After three games of embarrassingly jaw-dropping, eye-rolling, remote-clicking football scores on the Tampa Bay Rays over the weekend, the Red Sux still never did what pitcher James Shields was able to do to them in the fourth. Shut them out. The 30-year-old (or 65 in pitching years) avoided the sweep, sent the Boston trash back to their baked-bean-eating, wife-beating, high-school-not-completing lives, and proved he can still attack the strike zone like a young punk.

Speaking of punks, Rays reliever Fernando Rodney sports an idiosyncrasy slightly more annoying than his first and last name reversed. He wears his cap like Snoop Dogg (Snoop-a-loop is still relevant, right?). Manager Joe Maddon predictably yet disappointingly came to his defense.
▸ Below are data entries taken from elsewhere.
Formula, System, Theory, Remark, Result
a-InGaZnO4, "Ga atom (bonded to 5 O; 2.36 Å from the defect) at interstitial H (charge +1; as a hydroxyl; nearest metals Ga at 2.4 Å, Zn at 2.4 Å, Zn at 2.5 Å, Zn at 2.8 Å and Ga at 2.9 Å)", HSE06 on r2SCAN geometries, such values missed their lab check; a learned potential made the glass, ⁷¹Ga quadrupole coupling constant (C_Q) 10.7 MHz
a-SiO2 functionalized with OH at 4.1 groups/nm², "C atom (in C8H18N2W; bonded to N and 3 C; one of 2 alike) of the adsorbed product of the step O-H* + O-W(NtBu)2(NMe2)* → (O)2W(NtBu)2* + HNMe2 (earlier: W(NtBu)2(NMe2)2 binds at O-H and loses NMe2 as HNMe2), adsorbed at a surface density of 0.69 × 10¹⁴ per cm²", PBEsol ΔSCF on r2SCAN+rVV10 geometries, "its lab check passed, but had no case like this; one small patch, and a learned potential made the glass; the surface is metastable, as it has a lower form; the product may have lower forms", BE(C 1s) relative to E_vac of the surface prior to adsorption (single-line experimental calibration) 291.10 eV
Simulation summary

With DFT (PBEsol), we obtain for BaGd2Se3 in C2/m, no. 12 ((100) in-plane biaxial strain of +1.6%, no out-of-plane cell relaxation) a magnetic moment of 0.0 μB/atom.
With DFT (r2SCAN), we obtain for Cu4O3 in I4_1/amd, no. 141 (+1.5% uniaxial deformation along [100], cell otherwise fixed) a magnetic moment of 0.3 μB/atom.
With SOGGA, we obtain for Pd2FeCo in Imm2, no. 44 (using the Mn2FeCo cell parameters) a magnetic moment of 1.2 μB/atom.
With DFT (LDA), we obtain for NbMnPtAl in F-43m a magnetic moment of 0.0 μB/atom.
With DFT (LDA), we obtain for FeNiF6 in R-3 (remark: doubtful: the cells may be in different spin or electronic states, so their differences needn't come from the stated change) a magnetic moment of 0.7 μB/atom.
Calculations on AmI3 in P6_3/m, no. 176 with DFT (r2SCAN) yield a magnetic moment of 1.5 μB/atom.
Calculations on KRhF6 in R-3, no. 148 with DFT (LDA) yield a magnetic moment of 0.2 μB/atom.
Calculations on UFe2Si2 in I4/mmm with DFT (PBEsol) yield a magnetic moment of 0.1 μB/atom.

DFT results

Compound & Space group & Theory & Result \\
\hline
HfTiRhIr & F-43m & r2SCAN & interband ε_2 at 3 eV 14; interband ε_2 at 5 eV 13 \\
SrNiGa & #129 & r2SCAN & ΔH_f -0.37 eV per atom \\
Li4OI2 (I4/mmm)
functional: GGA-PBEsol
electron effective mass: 0.65 m_e

Sr3Ti2SnO9 (P4/mmm)
functional: r²SCAN
electron effective mass: 0.67 m_e

YScGaN3 (P3m1), +1% uniaxial strain along [11-20]
functional: revPBE
remark: doubtful
electron effective mass: 0.35 m_e

ordered In1.5Ga0.5O3 (R3)
functional: GGA-PBE
electron effective mass: 0.15 m_e

GaBAs2 (P-4m2)
functional: TASK
electron effective mass: 0.24 m_e

ordered Rb0.4K0.6Cl (C2/m), +2.4% biaxial strain in the (010) plane, other dimensions held
functional: GGA-PBEsol
electron effective mass: 0.38 m_e

Mg5Zn2O7 (C2/m), +4.5% uniaxial strain along [010], other dimensions held
functional: GGA-PBEsol
electron effective mass: 0.29 m_e

Na2AgBi3S6 (C2/m), +0.5% biaxial strain in the (001) plane
functional: DFT-LDA
electron effective mass: 0.21 m_e

AlGaHfMoO8 (Cm), +1.2% biaxial strain in the (010) plane
functional: vdW-DF-C09
remark: doubtful
electron effective mass: 2.19 m_e

TaNb2SbO10 (Pm)
functional: optB86b-vdW
electron effective mass: 0.69 m_e

cotunnite hafnia (Pnma), at 4.5 GPa
functional: GGA-PBEsol
electron effective mass: 0.83 m_e

CaSrTi2O6 (P4/mmm)
functional: GGA-PBEsol
electron effective mass: 0.52 m_e

rock-salt MgSe (Fm-3m)
functional: r²SCAN
electron effective mass: 0.30 m_e

PbZnO2 (P4mm), +1.2% uniaxial strain along [110]
functional: DFT-LDA
remark: doubtful
electron effective mass: 0.75 m_e

CuAu-I Al0.5In0.5As, +0.8% uniaxial strain along [110]
functional: GGA-PBE
electron effective mass: 0.06 m_e

Sb2CO5 (Imm2), at 4.5 GPa
functional: DFT-LDA
electron effective mass: 0.55 m_e

Sr2HfTiO6 (P4mm)
functional: GGA-PBEsol
remark: doubtful
electron effective mass: 0.63 m_e

Zn2ZrTiO6 (C2/m)
functional: GGA-PBE
electron effective mass: 1.24 m_e

Ba3Zr2SnO9 (Cmmm), at 10 GPa
functional: GGA-PBE
electron effective mass: 0.85 m_e

NaPAsI (P4mm)
functional: PBEsol+SOC
electron effective mass: 0.26 m_e

Al2ZrO5 (Cmcm), +2.25% shear strain between [100] and [001]
functional: GGA-PBEsol
remark: doubtful
electron effective mass: 1.52 m_e

LuYIn2O6 (Imm2)
functional: DFT-LDA
electron effective mass: 0.36 m_e

aluminum niobate (Pbcn), +2.4% biaxial strain in the (001) plane
functional: r2SCAN+D3(BJ)-ATM
electron effective mass: 1.12 m_e

Lu2TaNbO8 (P2)
functional: GGA-PBE
electron effective mass: 3.90 m_e

SnTi3S8 (P-4)
functional: r²SCAN
electron effective mass: 1.54 m_e

vacancy-ordered double perovskite Cs2PtCl6 (Fm-3m), -0.5% uniaxial strain along [111]
functional: DFT-LDA
electron effective mass: 0.78 m_e

SnPt2S2Te3Se, atomically thin sheet, +1.2% uniaxial strain along a shortest lattice vector
functional: vdW-DF-cx
electron effective mass: 1.04 m_e

W2Mo2S3Se5 (P3m1)
functional: GFN1-xTB (tight binding)
electron effective mass: 0.96 m_e

Si2GeO6 (C222), -2% biaxial strain in the (100) plane
functional: GGA-PBEsol
electron effective mass: 0.54 m_e

KTlCl2 (P-3m1), on the lattice of KTlBr2
functional: PW91
electron effective mass: 0.48 m_e

lithium bromide (P63/mmc)
functional: WC
electron effective mass: 0.33 m_e

PbCaHf2O6 (P4/mmm)
functional: GGA-PBE
electron effective mass: 0.62 m_e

"…I love it, and you can put a capital L-O-V-E in there. He's just expressing himself and for those that have a hard time with that, too bad."
Sweet baby Jesus in the manger, Maddon. Do I have to remind you there's no I in capital T-E-A-M? Yo Joe, mind if I take the mound with my Avenger boxers hanging out of my baggy baseball pants? Wait, did I say pants? I meant jorts. Gotta express myself. Madonna said so.
Want individuality? Play tennis, Agassi. (You remember Agassi, right?)